Wednesday, May 16, 2007

Statuette of a Girl in Munich



Statuette of a Girl in Munich, c. 400 BCE

Lord Clark points out that she is in the same contrapposto pose as that used by Polykleitos for his nude males:
the weight resting on the right leg, the left bent as if to move; and the girl in Munich is in this attitude. The pose was invented for the male figure, but by one of those happy accidents which often accompany the discoveries of genius, the female figure has drawn it a more lasting profit; for this disposition of balance has automatically created a contrast between the arc of one hip, sweeping up till it approaches the sphere of the breast, and the long, gentle undulation of the side that is relaxed; and it is to this beautiful balance of form that the female nude owes its plastic authority to the present day.

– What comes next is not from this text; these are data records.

Sn 3.965 17.376 8.026
Sn 7.917 17.397 7.978
Sn 11.879 17.397 7.979
Sn 15.831 17.377 8.027
Sn 7.9 21.755 8.022
Sn 11.895 21.755 8.022
Sn 3.928 0.012 8.078
Sn 15.867 0.012 8.077
Sn 0 17.431 8.133
S 5.938 2.627 8.447
S 9.898 2.618 8.434
S 13.857 2.626 8.448
S 1.982 6.987 8.449
S 5.921 6.96 8.43
S 9.898 6.979 8.412
S 13.874 6.959 8.43
S 17.813 6.987 8.449
S 1.974 11.32 8.447
S 5.93 11.32 8.414
S 9.898 11.268 8.388
S 13.865 11.319 8.414
S 17.821 11.32 8.448
S 5.956 15.634 8.386
S 13.839 15.635 8.387
S 9.898 15.678 8.397
S 9.898 20.029 8.432
S 1.947 2.66 8.467
S 17.849 2.659 8.467
S 1.96 15.669 8.485
S 17.835 15.668 8.485
S 5.899 20.045 8.471
S 13.896 20.046 8.472
S 1.943 20.057 8.598
S 17.853 20.059 8.599
S 0.002 0.636 10.299
S 7.926 0.439 10.549
S 11.868 0.439 10.549
S 3.945 4.79 10.539
S 7.924 4.815 10.518
S 11.871 4.815 10.519
S 15.851 4.789 10.54
S 7.908 9.139 10.512
S 11.887 9.138 10.512
S 0 9.152 10.55
S 3.967 9.159 10.529
S 15.828 9.159 10.53
S 3.972 13.492 10.529
S 7.932 13.473 10.484
S 11.864 13.473 10.484
S 15.823 13.492 10.529
S 4.001 17.747 10.54
S 15.795 17.749 10.54
S 7.92 17.832 10.51
S 11.876 17.833 10.51
S 3.96 0.513 10.596
S 15.835 0.514 10.596
S 0.001 4.848 10.553
S 0 13.489 10.566
S 0 17.809 10.691
Sn 9.897 6.555 10.947
Sn 5.947 10.897 10.95
Sn 9.897 10.885 10.925
Sn 9.897 15.196 10.931
Sn 5.936 15.256 10.931
Sn 13.859 15.255 10.932
Sn 5.987 2.2 10.984
Sn 9.897 2.172 10.967
Sn 13.807 2.199 10.984
Sn 2.092 2.327 11
Sn 17.702 2.328 10.999
Sn 5.953 6.544 10.958
Sn 13.842 6.543 10.958
Sn 1.986 6.574 10.978
Sn 17.81 6.575 10.979
Sn 1.986 10.893 10.976
Sn 13.848 10.896 10.951
Sn 17.809 10.893 10.976
Sn 1.997 15.22 11.013
Sn 17.797 15.219 11.013
Sn 5.907 19.5 10.987
Sn 13.889 19.5 10.987
Sn 9.898 19.566 10.955
Sn 1.897 19.616 11.15
Sn 17.898 19.619 11.151
O 0.001 21.055 11.187

A slab (OS50Sn50), relaxed in r2SCAN+rVV10:
Relaxed structures: amorphous SiO2/HfO2 with an oxide layer of 50% Sc and 50% Ti

Each slab has the added oxide between SiO2 below and HfO2 above. Learned potentials melted, quenched and relaxed it. DFT then relaxed only its middle, for up to 12 steps.

A slab (Hf24O110Sc4Si24Ti4), relaxed in r2SCAN:
166
Lattice="10.5 0 0 0 10.5 0 0 0 29" pbc="T T F"
O 5.003 0.852 5.343
O 7.592 0.254 5.352
O 8.409 8.034 5.358
O 2.281 0.068 5.629
O 10.147 10.115 5.578
O 7.334 5.437 5.73
O 4.732 4.597 5.792
O 6.743 2.852 5.898
Si 8.635 9.6 5.88
Si 6.46 1.243 6.013
Si 3.574 0.929 6.141
O 3.147 2.494 6.096
O 2.041 4.934 6.066
O 9.927 5.965 6.163
Si 8.407 6.592 6.188
Si 6.264 4.363 6.348
Si 3.355 4.049 6.481
Si 0.918 10.482 6.527
Si 0.693 5.272 6.934
O 0.814 1.424 7.249
O 8.428 9.501 7.489
O 3.861 0.274 7.617
O 6.341 0.931 7.605
O 0.218 3.897 7.599
O 7.872 6.981 7.68
O 0.94 9.397 7.731
O 5.873 8.886 7.796
O 6.105 4.55 7.98
O 3.555 4.084 8.107
O 1.153 6.205 8.161
Si 7.405 8.448 8.185
Si 0.314 2.493 8.34
Si 5.293 10.36 8.258
O 9.287 2.164 8.733
Si 4.897 4.13 9.02
Si 0.817 9.434 9.338
O 4.765 5.686 9.579
O 1.224 2.566 9.69
Si 0.966 6.456 9.742
O 10.116 10.41 9.735
O 7.517 8.513 9.809
O 5.128 10.273 9.845
O 0.429 7.976 9.907
Si 9.159 1.173 10.044
O 2.159 9.973 10.082
O 5.043 3.216 10.318
O 10.375 5.474 10.421
O 7.76 0.52 10.506
O 2.371 6.322 10.53
Si 3.959 6.325 10.79
O 4.445 7.858 11.002
Si 7.707 9.484 11.104
Si 4.868 9.394 11.166
O 9.781 1.959 11.313
Si 0.836 2.441 11.286
Si 2.254 10.303 11.694
Si 4.955 3.801 11.877
O 1.758 1.316 11.971
Si 10.345 5.057 12.017
O 4.353 5.317 12.016
O 6.283 9.423 12.026
O 0.942 3.828 12.105
O 8.841 9.065 12.103
O 3.841 10.198 12.099
O 8.915 4.412 12.412
O 6.451 3.72 12.451
O 1.501 9.202 12.518
O 3.928 2.806 12.612
O 0.139 6.323 12.922
Sc 10.405 8.273 12.984
Si 7.656 4.235 13.386
O 7.351 5.547 14.24
Sc 5.937 9.588 14.348
Ti 3.768 2.528 14.384
O 7.944 3.029 14.522
O 4.836 0.833 14.692
O 10.345 9.073 14.835
O 5.141 3.427 14.958
O 7.29 8.259 15.044
O 7.352 0.32 15.059
O 2.45 1.267 15.239
O 2.497 3.822 15.312
O 1.796 6.787 15.364
Sc 6.271 1.969 15.668
O 10.173 2.166 15.745
Si 8.87 3.094 15.89
O 4.728 8.902 15.891
Hf 7.657 6.467 15.966
Hf 8.625 9.554 15.957
Ti 1.458 2.454 16.215
O 9.209 4.641 16.196
Ti 2.154 5.426 16.407
Sc 3.766 0.149 16.45
O 9.233 7.591 16.515
Hf 0.717 8.187 16.456
O 5.811 6.646 16.802
O 4.859 1.779 17.144
O 7.79 2.562 17.052
O 2.381 9.195 17.264
O 10.236 9.881 17.258
O 1.168 4.005 17.355
Ti 4.634 7.819 17.487
O 0.72 6.358 17.601
O 3.269 6.304 17.696
O 2.277 1.794 17.782
O 7.721 9.754 17.825
O 8.039 5.917 17.985
Hf 9.836 4.848 18.247
O 4.648 9.645 18.363
O 9.851 2.816 18.665
Hf 4.547 2.447 18.979
O 6.024 3.934 19.1
O 5.869 7.631 19.147
Hf 7.784 2.524 19.217
Hf 9.739 9.688 19.171
Hf 1.866 6.481 19.344
O 0.813 8.288 19.293
Hf 2.458 9.745 19.271
O 6.15 1.23 19.435
Hf 1.32 2.665 19.398
Hf 6.768 5.821 19.418
Hf 6.557 9.622 19.383
O 0.814 0.538 19.568
O 3.198 3.891 19.65
O 0.712 4.805 19.734
O 8.581 0.755 19.886
O 3.401 0.997 19.904
O 8.418 4.452 19.884
O 3.253 7.902 19.876
O 8.462 8.233 19.889
O 2.025 2.651 21.472
O 7.274 2.655 21.483
O 2.022 6.155 21.476
O 7.269 6.157 21.488
O 2.021 9.646 21.472
O 7.268 9.65 21.485
O 4.554 2.651 21.673
O 9.801 2.652 21.677
O 4.552 6.151 21.67
O 9.798 6.152 21.677
O 4.55 9.648 21.678
O 9.797 9.648 21.681
Hf 3.44 0.899 21.955
Hf 8.688 0.9 21.966
Hf 3.438 4.4 21.954
Hf 8.686 4.401 21.969
Hf 3.435 7.899 21.957
Hf 8.682 7.9 21.971
Hf 0.778 2.648 23.06
Hf 6.023 2.649 23.066
Hf 0.773 6.149 23.062
Hf 6.018 6.15 23.07
Hf 0.777 9.646 23.061
Hf 6.022 9.648 23.07
O 2.071 0.897 23.425
O 7.318 0.902 23.438
O 2.072 4.396 23.429
O 7.318 4.397 23.444
O 2.071 7.902 23.436
O 7.318 7.904 23.449
O 4.876 0.901 23.489
O 10.131 0.9 23.489
O 4.875 4.402 23.486
O 10.13 4.402 23.491
O 4.875 7.896 23.489
O 10.129 7.897 23.493

A slab (Hf24O110Sc4Si24Ti4), relaxed in r2SCAN:
166
Lattice="10.5 0 0 0 10.5 0 0 0 29" pbc="T T F"
O 1.678 7.81 5.282
O 2.26 10.498 5.515
O 1.025 2.388 5.725
O 9.948 6.637 5.747
O 1.518 5.007 5.78
O 4.038 8.484 5.934
Si 2.509 8.99 6.04
O 7.526 5.428 6.053
Si 1.042 6.544 6.064
Si 2.102 1.363 6.39
O 3.497 2.172 6.38
O 5.216 6.1 6.415
O 5.687 0.768 6.54
O 5.747 3.474 6.455
Si 0.705 3.779 6.5
O 9.637 4.157 6.473
Si 9.001 5.64 6.602
Si 6.244 4.941 6.901
Si 4.938 7.596 6.943
Si 4.978 2.168 6.995
O 6.199 8.6 7.215
O 2.074 9.091 7.593
O 1.365 6.654 7.663
Si 6.011 10.142 7.681
O 1.629 1.094 7.939
O 0.963 3.523 8.102
O 8.922 6.267 8.094
O 7.383 0.137 8.349
O 4.189 7.248 8.311
O 9.574 1.588 8.398
O 6.573 4.87 8.508
O 4.911 2.234 8.638
Si 1.471 7.997 8.588
Si 0.591 2.062 8.742
O 4.709 10.22 8.707
O 10.448 8.305 9.015
Si 8.236 1.189 9.217
O 7.329 2.484 9.401
Si 9.446 7.058 9.39
Si 4.528 1.002 9.694
Si 6.927 3.986 9.846
Si 3.78 6.949 9.867
O 2.248 7.544 9.897
O 3.697 5.371 10.118
O 8.186 7.625 10.24
O 3.028 0.874 10.322
O 0.849 2.409 10.253
O 8.222 4.633 10.508
O 10.484 6.311 10.499
O 8.934 0.735 10.685
O 5.635 3.878 10.857
O 5.503 0.925 11.009
Si 2.049 1.849 11.183
O 4.378 7.744 11.181
Si 4.133 4.325 11.318
O 3.011 3.123 11.463
Si 0.784 7.347 11.701
Si 8.461 7.753 11.847
Sc 9.577 4.701 11.881
Si 9.823 1.262 12.017
O 10.004 8.292 11.991
O 1.97 8.409 12.104
O 1.017 1.04 12.171
O 9.536 2.808 12.279
Si 3.561 8.446 12.445
O 8.35 6.299 12.542
O 7.566 8.893 12.53
Si 5.224 0.699 12.611
O 4.08 5.093 12.697
O 0.929 6.059 12.712
O 4.194 9.928 12.71
O 9.259 0.351 13.265
O 4.821 2.039 13.4
O 6.588 0.462 13.537
Si 7.931 10.031 13.627
O 3.57 7.706 13.91
O 6.243 7.043 14.145
O 9.629 4.734 14.324
Sc 4.762 5.812 14.327
Sc 7.804 5.741 14.459
Ti 0.348 6.003 14.503
O 6.249 4.293 14.669
O 9.713 7.38 14.678
Ti 6.014 2.453 14.88
O 8.046 9.421 15.149
O 1.046 9.11 15.656
Sc 6.234 8.152 15.792
Hf 2.966 8.32 15.815
O 7.525 1.879 15.858
O 1.437 6.269 15.942
Ti 9.853 8.728 15.972
O 4.466 6.782 16.131
O 4.843 2.124 16.16
O 7.727 6.697 16.179
O 4.456 9.547 16.156
O 9.88 7.623 17.532
O 9.484 10.068 17.461
Hf 4.305 0.899 17.637
Hf 8.114 1.119 17.556
O 2.73 7.657 17.749
O 6.302 0.166 17.848
O 10.046 2.106 17.834
O 2.557 2.265 17.777
O 6.222 7.799 17.833
O 2.506 10.332 17.817
O 2.84 5.124 17.945
O 9.751 5.094 17.854
O 6.243 5.178 17.944
Hf 1.053 6.276 18.042
Hf 8.011 6.343 18.093
Hf 4.527 6.413 18.175
Ti 1.118 1.275 18.383
O 7.843 2.624 18.905
O 4.708 2.542 19.009
Hf 2.852 3.662 19.287
Hf 9.765 3.663 19.276
Hf 2.711 8.978 19.339
Hf 9.718 8.988 19.269
Hf 6.266 9.181 19.311
Hf 6.247 3.78 19.37
O 0.958 7.793 19.494
O 8.078 7.814 19.483
O 4.459 7.839 19.598
O 1.077 2.522 19.744
O 0.999 5.007 19.72
O 0.894 10.371 19.739
O 4.448 10.354 19.659
O 8.069 10.351 19.739
O 4.508 5.019 19.834
O 8.058 4.997 19.808
O 2.754 3.92 21.433
O 6.256 3.92 21.434
O 9.756 3.922 21.436
O 2.756 9.17 21.422
O 6.253 9.173 21.423
O 9.756 9.175 21.421
O 2.755 1.196 21.617
O 6.255 1.197 21.62
O 9.755 1.201 21.618
O 2.756 6.444 21.628
O 6.256 6.445 21.626
O 9.756 6.447 21.616
Hf 1.004 0.082 21.904
Hf 4.504 0.08 21.902
Hf 8.005 0.083 21.903
Hf 1.004 5.33 21.917
Hf 4.505 5.33 21.918
Hf 8.006 5.329 21.918
Hf 2.755 2.662 23.012
Hf 6.255 2.662 23.015
Hf 9.755 2.663 23.016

I remember when I first read this passage being struck by the "plastic authority" of the female nude; this was intriguing. Reading this passage, I think, and the one that follows, gave me a much better understanding of how the discovery of contrapposto meant something to artists. Before reading this I might have seen something about how contrapposto provided a way for artists to articulate their forms with a sense of lively energy. Here, I saw for the first time that it was something more than naturalism, that however real the piece might appear, it was more about beauty than about reality, and abstract beauty at that.
The swing of the hip, sweeping up till it approaches the sphere of the breast, and the long, gentle undulation of the side that is relaxed; and it is to this beautiful balance of form that the female nude owes its plastic authority to the present day. The swing of the hip, what the French call the dehanchement, is a motive of peculiar importance to the human mind, for by a single line, in an instant of perception, it unites and reveals the two sources of our understanding. It almost a geometric curve; and yet, as subsequent history shows, it is a vivid symbol of desire. This pose seems obvious enough to us now; yet such are the strange limitations of plastic intelligence that sculptors might have continued for thousands of years, as they did in Egypt and Mesopotamia, without ever discovering it. Yet as soon as it emerged, it became one of the dominant rhythms of humanist art, and carried some evidence of the Greek mental pattern far beyond the confines of Greek philosophy. Every art in which the motive appears has been touched by Hellenistic influence; and although the austere Polykleitos might shudder at the luxurious dehanchements of Amaravati, he is ultimately responsible for them” (Clark,123, 26).

Here, Clark's observations of "plastic intelligence," again struck me as revelatory. It was written far earlier than Howard Gardner's Multiple Intelligences, [pdf] and seemed to take for granted the kind of thing that Gardner - who is very good on the recognition of creativity and artistry - conceived in his research.

Even more interesting, I find, is Lord Clark's positing of our "two sources of understanding" in geometry and desire. How interesting, if true... and also even if not true. I don't think here, though, it is simply a matter of truth; I can decide for myself, I believe, if the two sources of my understanding are going to be based on something like pattern and design or something like hunger and desire. For the moment, I'm thinking, why not?